13 Ways to Outsmart a Soft Ecomony

By Ray Silverstein

for The Business Journal (Phoenix)


It’s back again: the dreaded “R” word. Entrepreneurs everywhere are asking the same question: Are we headed for a recession? That I can’t tell you. But I can tell you this: There’s an upside to everything, including a soft economy.


When business is lean, certain opportunities present themselves. Instead of bemoaning rough business conditions, be ready to take advantage of them. Here are some of my favorite ways to turn lemons into lemonade, if and when tough times arrive.


1. Upgrade Your Personnel

Are you satisfied with your employees? Would you hire these people again, knowing what you know today? If the answer is ‘no,’ now’s a great time to make changes. When the economy dips, talented candidates are easier to find. Don’t settle for mediocre employees—they can make or break your business now.   

2. Review Your Compensation  
In most small companies, employee compensation is the single largest expense. If your compensation formula isn’t tied to performance, change it. Is it possible to lower base salaries, while increasing results-driven bonuses? Do you have performance measurements in place?  

3. Maximize Vendor Concessions
Now’s a good time to renegotiate with vendors. Use your imagination. For example, renegotiate your rent. If your lease will expire in the next few years, suggest a longer-term lease with concessions as a trade off. Or, negotiate long-term supply contracts. If you can pay promptly, use your position to negotiate price discounts, promotional allowances, etc.


4. Improve Work Processes
In soft markets, it’s essential to squeeze costs out of your system. Many companies have used TQM (Total Quality Management) or something comparable to achieve improvements. If you haven’t tried a formal system, now’s the time.

5. Refine Your Sales Strategy

Categorize your customers—who’s not profitable? It may be necessary to “fire” some accounts or raise prices for unprofitable clients. Focus your sales team on selling your most profitable product/service. Use gross profit as a measure, or better yet GMROI, (gross margin that considers inventory turns on products).

6. Increase Throughput
Customers typically purchase in smaller quantities during economic downturns. Be ready to shorten lead times, set-up times, etc. Instead of turning away small projects, look for ways to handle shorter runs. It adds up.

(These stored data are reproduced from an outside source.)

Simulation summary

crystal  space group  measured  theory  result
Mg3FePd12  P4/mmm  -  r2SCAN meta-GGA  average Mg Bader charge 1.62 e; average Fe Bader charge 0.86 e; average Pd Bader charge -0.48 e
Y<sub>2</sub>Pt<sub>4</sub>GaAl  P-3m1  -  r2SCAN meta-GGA  Bader volume averaged over Y sites 14.2 Å^3; Bader volume averaged over Pt sites 24.8 Å^3; Bader volume averaged over Ga sites 14.0 Å^3; Bader volume averaged over Al sites 7.5 Å^3
Fe<sub>2</sub>TiTe<sub>3</sub>  P2<sub>1</sub>/m  -  r2SCAN+rVV10  Te 5p electron count per atom (filled states) 4.5; DOS-weighted average of E − E<sub>F</sub> over occupied Te 5p states -3.24 eV
Ba6Rh2Au  C2/m  -  r2SCAN meta-GGA  Ba 5d PDOS at E<sub>F</sub> (states/eV/Ba atom) 0.67; Rh 4d PDOS at E<sub>F</sub> (states/eV/Rh atom) 0.20; Au 5d PDOS at E<sub>F</sub> (states/eV/Au atom) 0.026
V3Rh2  I4/mmm  -  r2SCAN meta-GGA  Bader volume averaged over V sites 11.1 Å^3; Bader volume averaged over Rh sites 17.1 Å^3
C<sub>2</sub>H<sub>2</sub>N<sub>10</sub>Rb<sub>2</sub>  P2<sub>1</sub>/c  -  r2SCAN+rVV10  K<sub>0</sub> 24 GPa
C<sub>9</sub>H<sub>21</sub>AuBr<sub>5</sub>P  Cc  -  r2SCAN+rVV10  volume 11.8 Å3/atom
BaRh(SO<sub>4</sub>)<sub>2</sub>  P-1  -  r2SCAN meta-GGA  Bader volume averaged over Ba sites 25.2 Å^3; Bader volume averaged over Rh sites 15.1 Å^3; Bader volume averaged over S sites 3.6 Å^3; Bader volume averaged over O sites 15.1 Å^3
Sc<sub>2</sub>Ir<sub>3</sub>Si<sub>5</sub>  Ibam  -  r2SCAN meta-GGA  formation enthalpy -0.93 eV atom⁻¹
La<sub>2</sub>CuAu  P2<sub>1</sub>/m  -  r2SCAN meta-GGA  Bader volume averaged over La sites 25.0 Å^3; Bader volume averaged over Cu sites 24.3 Å^3; Bader volume averaged over Au sites 31.9 Å^3
VCrRhIr  Pmmm  -  r2SCAN meta-GGA  interband contribution to ε<sub>2</sub> at 3 eV 25; interband contribution to ε<sub>2</sub> at 5 eV 9.7
SrRh<sub>6</sub>Bi<sub>4</sub>  P-6m2  -  r2SCAN meta-GGA  average Sr Bader charge 1.37 e; average Rh Bader charge -0.42 e; average Bi Bader charge 0.28 e
mullite-type Bi<sub>2</sub>Fe<sub>4</sub>O<sub>9</sub>  -  bulk modulus 74 GPa (X-ray diffraction in a diamond anvil cell)  r2SCAN+U  dE_g/dP -10.4 meV/GPa; calculated ∂E<sub>g</sub>/∂(ln V) 0.91 eV; calculated dE_g^dir/d ln V 0.78 eV; slope of ln(magnetic moment) vs. ln(volume) 0.06; bulk modulus (K) 87.0 GPa
Mn<sub>2</sub>TiS<sub>4</sub>  C2/m  -  r2SCAN meta-GGA  K<sub>0</sub> 70 GPa
CaAg<sub>2</sub>InF<sub>8</sub>  P2/m  -  HSE06 hybrid DFT  calculated smallest direct band-gap energy E<sub>g</sub>,dir 0.44 eV
Zr<sub>6</sub>ZnTe<sub>2</sub>  P-62m  -  r2SCAN meta-GGA  average Zr Bader charge 0.86 e; average Zn Bader charge -1.67 e; average Te Bader charge -1.73 e
YScCSe  P-6m2  -  r2SCAN meta-GGA  interband contribution to ε<sub>2</sub> at 0.5 eV 0.00; interband contribution to ε<sub>2</sub> at 0.75 eV 1.9; interband contribution to ε<sub>2</sub> at 1 eV 5.2; interband contribution to ε<sub>2</sub> at 1.25 eV 5.5; interband contribution to ε<sub>2</sub> at 1.5 eV 5.8; interband contribution to ε<sub>2</sub> at 2 eV 8.8
UCo<sub>3</sub>B<sub>2</sub>  P6/mmm  -  r2SCAN meta-GGA  net magnetization 0.27 Bohr magnetons per atom
Al<sub>7</sub>C<sub>3</sub>N<sub>3</sub>  P6<sub>3</sub>mc  -  HSE06 hybrid DFT  calculated band gap E<sub>g</sub> 0.00 eV
orthorhombic barium iodide  -  volume 42.18 Å³/atom (diffraction)  r2SCAN+rVV10  volume 41.7 Å3/atom
Sr<sub>5</sub>InSi<sub>2</sub>  I4/mcm  -  r2SCAN meta-GGA  first-neighbor distance r(Si–Si) 2.48 Å; nearest-neighbour bond length d(Sr–Si) 3.27 Å; nearest-neighbour bond length d(Sr–In) 3.58 Å
La<sub>3</sub>Ir<sub>2</sub>Al<sub>4</sub>  C2/m  -  r2SCAN meta-GGA  Fermi-level DOS including spin-orbit effects 0.63 per eV per atom; cohesive energy including spin-orbit coupling 5.00 eV atom⁻¹
K3Tl3NiF8  R-3m  -  r2SCAN+U shifted to the HSE06 gap  real part of the refractive index at 589 nm with the electric field perpendicular to c 1.73; n<sub>c</sub>(589 nm) 1.68
TiVNi  P4/nmm  -  r2SCAN meta-GGA  magnitude of the V quadrupole coupling constant 3.37 MHz; highest ν<sub>NQR</sub>(V) 0.723 MHz; electric field gradient V<sub>zz</sub> at Ni -4.35 ×10²¹ V/m²; EFG asymmetry parameter η at the Ni site 0.02; magnitude of the Ni quadrupole coupling constant 17.1 MHz; highest ν<sub>NQR</sub>(Ni) 8.53 MHz
La<sub>3</sub>Cu<sub>4</sub>Zn<sub>7</sub>  C2/m  -  r2SCAN meta-GGA  volume 18.3 Å3/atom
TlCdVO<sub>4</sub>  P2<sub>1</sub>/m  -  HSE06 hybrid DFT  calculated smallest direct band-gap energy E<sub>g</sub>,dir 4.30 eV; calculated band gap with SOC 3.94 eV; calculated direct gap E<sub>g</sub>,dir with spin-orbit coupling included 4.27 eV
BiZnCoO5  P21/c  -  HSE06 hybrid DFT  max abs(m) in Co atomic spheres 2.95 μB; max abs(m) in O atomic spheres 0.16 μB
CsMg<sub>4</sub>AsP<sub>2</sub>  P4/mmm  -  r2SCAN+rVV10  calculated band gap E<sub>g</sub> 1.53 eV
Ca<sub>2</sub>MgV<sub>2</sub>O<sub>8</sub>·2H<sub>2</sub>O  P-1  -  r2SCAN meta-GGA  electron band mass 5.40 m_e
Ti<sub>3</sub>FeAl<sub>3</sub>Ge<sub>2</sub>  P-62m  -  r2SCAN meta-GGA  electric field gradient V<sub>zz</sub> at Al -2.28 ×10²¹ V/m²; EFG asymmetry parameter η at the Al site 0.11; magnitude of the Al quadrupole coupling constant 8.08 MHz; highest ν<sub>NQR</sub>(Al) 2.42 MHz; electric field gradient V<sub>zz</sub> at Ge -2.60 ×10²¹ V/m²; EFG asymmetry parameter η at the Ge site 0.00
Bi<sub>2</sub>PdAuO<sub>6</sub>  P2<sub>1</sub>/c  -  r2SCAN meta-GGA  Pugh ratio (K/G) 5.37; longitudinal elastic wave velocity (v<sub>l</sub>) 3.46 km s⁻¹; v<sub>t</sub> 1.34 km s⁻¹; Debye-averaged speed of sound 1.51 km s⁻¹; Debye temperature (Θ<sub>D</sub>) 186 K; κ<sub>L</sub>,min 0.58 W/m·K
zinc tin antimonide  P-4m2  -  r2SCAN+rVV10  interband contribution to ε<sub>2</sub> at 0.5 eV 2.7; interband contribution to ε<sub>2</sub> at 0.75 eV 3.3; interband contribution to ε<sub>2</sub> at 1 eV 4.7; interband contribution to ε<sub>2</sub> at 1.25 eV 7.5; interband contribution to ε<sub>2</sub> at 1.5 eV 13; interband contribution to ε<sub>2</sub> at 2 eV 10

7. Create Strategic Alliances
Strategic partnerships don’t have to be sophisticated. You can reduce expenses with simple strategies such as buying pools, rent sharing, and equipment sharing. Or find out if manufacturers’ reps and export agents can help boost sales.

8. Target Your Competitors’ Customers
Is a competitor in trouble? Woo their customers. When a competitor is struggling, chances are it’s having trouble maintaining quality and service. If your competitor’s customers fear a supply disruption, that may be the catalyst you need to win them over.

9. Acquire Competitors
Better yet, acquire the competitor, but only if the acquisition furthers your strategic goals. (During tough times, such goals often include increasing market penetration and amortization of overhead, etc.)


10. Enhance Mind Share
When threatened by recession, many firms reduce expenses by cutting marketing activities. Bad idea! Studies show that businesses that maintain or accelerate their marketing efforts during soft economies enjoy larger sales increases later.  


Bonus: Marketing firms are hungrier for business during tough times, so you’ll also get more for your marketing dollars.


11. Review Cash Flow and P & L Activity
Cash is king, especially now. Make sure your lines of credit are adequate. Don’t allow yourself to run short of working capital or you’ll spend all you time managing cash.

If your company doesn’t have financial controls, put them in place. Cash flow projectives are especially important—you may need to manage by cash and not your profit and loss statement. 


12. Know Your Strengths and Weaknesses
This is the time to review your company’s strengths and weaknesses. If you have big weaknesses, remedy them now, before they leave you vulnerable. At the same time, build on your strengths; you’ll need them more than ever.  


13. Keep Your Eyes Open

Be on the lookout for fresh ideas and solutions. Read voraciously. Attend business seminars. Join a group advisory board. See how other entrepreneurs are getting through this and how their strategies might work for you.


As Darwin once noted, survival is all about adaptation. During a soft economy, the old rules and methods no longer apply. However, you can survive one and even thrive, provided you are agile and willing to change.